Perhaps, being in his career’s first major final affected the 27-year-old Kiwi as he made several uncharacteristic mistakes.

At the other end, Momen remained calm and composed until the tournament-winning shot. He then fell to his knees, touched his forehead to the court and shed tears of joy.

The tears still flowed as he walked up to the audience area, searching out his wife and hugging her tightly.

He said the whole tournament had been an emotional rollercoaster ride for him.

“I suffered from a specific heel injury which would hurt bad, go away gradually during the game, and return once I’d warmed down. I struggled with it initially, but then learnt to live with it. But it also meant I had the worst-ever preparation for a World Championship. It’s unbelievable that despite all setbacks, I still won the world title at 31. I’d started dreaming about it when I was three,” said Momen, who took home $45,600.

“I usually relax after each win, waiting until next morning to get back into the competitive mood. But that wasn’t the case in Doha. I was tense throughout and the pressure kept mounting. It’s only now, with the trophy in hand, that I’m finally relaxed. It’s been a rollercoaster,” said Momen.

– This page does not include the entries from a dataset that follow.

Calculated properties

1. Ti2ReHg (space group P4/mmm): r²SCAN bare plasma frequency ωpl 3.95 eV, root-mean-square Fermi velocity 3.84 ×10⁵ m/s, interconnect figure of merit ρλ 12.4 ×10⁻¹⁶ Ω m², ωp,min 3.86 eV, maximum plasma frequency 3.99 eV, resistivity–mean free path product along the best axis 11.9 ×10⁻¹⁶ Ω m²
2. HfNb3Mn4 (space group P4/mmm): r²SCAN bare plasma frequency ωpl 5.27 eV, root-mean-square Fermi velocity 6.28 ×10⁵ m/s, interconnect figure of merit ρλ 12.0 ×10⁻¹⁶ Ω m²
3. Hf5RuZn4 (space group P4/mmm): r²SCAN bare plasma frequency ωpl 2.15 eV, root-mean-square Fermi velocity 3.44 ×10⁵ m/s, interconnect figure of merit ρλ 39.2 ×10⁻¹⁶ Ω m², ωp,min 2.08 eV, maximum plasma frequency 2.19 eV, resistivity–mean free path product along the best axis 39.2 ×10⁻¹⁶ Ω m²
4. Y3CBiN (space group P-3m1): r²SCAN bare plasma frequency ωpl 3.77 eV, root-mean-square Fermi velocity 5.94 ×10⁵ m/s, interconnect figure of merit ρλ 26.1 ×10⁻¹⁶ Ω m², ωp,min 0.31 eV, maximum plasma frequency 4.61 eV, resistivity–mean free path product along the best axis 17.5 ×10⁻¹⁶ Ω m²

DFT results

Formula & Symmetry & Functional & Result \\
\hline
YAl$_{3}$Cl$_{12}$ & P3$_{1}$12 & r2SCAN+rVV10 shifted to the HSE06 gap & refractive index at 589 nm (across c) 1.65; refractive index at 589 nm (along c) 1.64 \\
Rb2PbBr3Cl & Immm & r2SCAN shifted to the HSE06 gap + spin-orbit coupling & refractive index at 589 nm (along a) 2.09; refractive index at 589 nm (along b) 2.42; refractive index at 589 nm (along c) 1.95 \\
K$_{4}$Fe$_{3}$F$_{12}$ & C2/m & r2SCAN+U shifted to the HSE06 gap & refractive index at 589 nm (nearly perpendicular to the ab plane) 1.53; refractive index at 589 nm (along b) 1.55; refractive index at 589 nm (at 3° from a) 1.55 \\
Li3BN2 & P21/c & r2SCAN shifted to the HSE06 gap & refractive index at 589 nm (at 9° from c) 1.81; refractive index at 589 nm (along b) 1.97; refractive index at 589 nm (nearly perpendicular to the bc plane) 2.02 \\
Cu$_{3}$AuS$_{2}$ & R$\bar{3}$m & r2SCAN shifted to the HSE06 gap & refractive index at 589 nm (across c) 2.70; refractive index at 589 nm (along c) 2.83 \\
CsRhS$_{2}$ & R$\bar{3}$m & r2SCAN shifted to the HSE06 gap & refractive index at 589 nm (across c) 3.62; refractive index at 589 nm (along c) 2.78 \\
K$_{2}$CeCoO$_{4}$ & I$\bar{4}$ & r2SCAN+U shifted to the HSE06 gap & refractive index at 589 nm (across c) 1.99; refractive index at 589 nm (along c) 1.95 \\
Cu$_{2}$AlCrO$_{4}$ & P$\bar{3}$m1 & r2SCAN+U shifted to the HSE06 gap & refractive index at 589 nm (across c) 2.47; refractive index at 589 nm (along c) 2.19 \\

Calculated properties

We ran GGA-PBEsol on monoclinic ZrNiZn3 (space group No. 11) and found that its theoretical band gap is 0.0 eV.
When Ni_Fe in tetragonal Nb2FeB2 (space group No. 127) (substitution level 1/6) is calculated with HSE (remark: doubtful), the substitution energy is 0.1 eV.
When Sb_Ge (site 2 of 2) in tetragonal La8PtGe5 (space group No. 82) (substitution level 1/10) is calculated with HSE (remark: doubtful: it includes the strain energy of another functional's geometry), the substitution energy is -0.9 eV.
When neutral V_Ag (next to 4 Ag and 8 Au) in monoclinic Au7Ag5 (space group No. 12) (simulation box of 36 atoms) is calculated with rev-vdW-DF2, the density of states within about 0.4 eV of the Fermi level is 0.274 states/eV per atom.
We ran GGA-PBEsol on hexagonal Mg2RuSn (space group No. 194) and found that its volume is 19 Å³/atom.
When a (001) slab of monoclinic RhAs2 (space group No. 14) (11.2 Å thick) is calculated with MS2 (remark: doubtful: it includes the strain energy of another functional's geometry), the surface energy is 1.3 J/m2.
We ran r²SCAN on tetragonal Pt4AgZn5 (space group No. 123) and found that its formation energy is -0.5 eV/atom.
We ran r²SCAN on Bi_Pt (site 3 of 3) in trigonal VPt3Se5Te3 (space group No. 156) (substitution level 1/9) and found that its density of states within about 0.4 eV of the Fermi level is 0.392 states/eV per atom, its spin polarisation near the Fermi level is 40.79 %, its net spin moment of the cell is 4.941 μB and its largest spin moment on one atom is 1.922 μB.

DFT results

Ca2MgCu4Ga3 (C222)
functional: PBEsol
density of states within about 0.4 eV of the Fermi energy: 0.464 states/eV per atom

According to r2SCAN+rVV10, ZnGeI2F2 (C2) has a formation energy from the elements of -1.36 eV/atom.
According to r2SCAN+rVV10, tetragonal Sc-Cr-Ga compound ScCr2Ga (I4/mmm) has a formation energy from the elements of -0.21 eV/atom.
At the DFT (r2SCAN) level, Ba(H2O2)2(O2) (C2/c) shows a formation energy from the elements of -0.95 eV/atom.
At the hybrid DFT (HSE06) level, monoclinic Sr3SnSeS3 (Cm) shows a formation energy from the elements of -1.83 eV/atom.
According to r2SCAN+rVV10, NaZnP (P213) has a formation energy from the elements of -0.45 eV/atom.
At the r2SCAN+rVV10 level, monoclinic Ti4CNF4 (P2/m) shows a formation energy from the elements of -2.61 eV/atom.
At the DFT (PBE) level, rhombohedral Sc2NH (R-3m) shows a formation energy from the elements of -1.14 eV/atom.
At the hybrid DFT (HSE06) level, Mg2SnO4 (P4122) shows a formation energy from the elements of -2.34 eV/atom.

Coll was gracious in defeat.

“Tarek was making me do a lot of work from the first rally. He took me in fast and short and I had to do a lot of lunges. I felt a pain in my leg in the second game and that affected me. But full credit to him as he delivered on the big stage when it mattered the most. At the same time, I’m proud to have put New Zealand back on the world squash map after a long time,” he said.

Qatar Squash Federation President Nasser Ghanim Al Khelaifi and Tournament Director Tareq Darwish Zainal awarded the winners.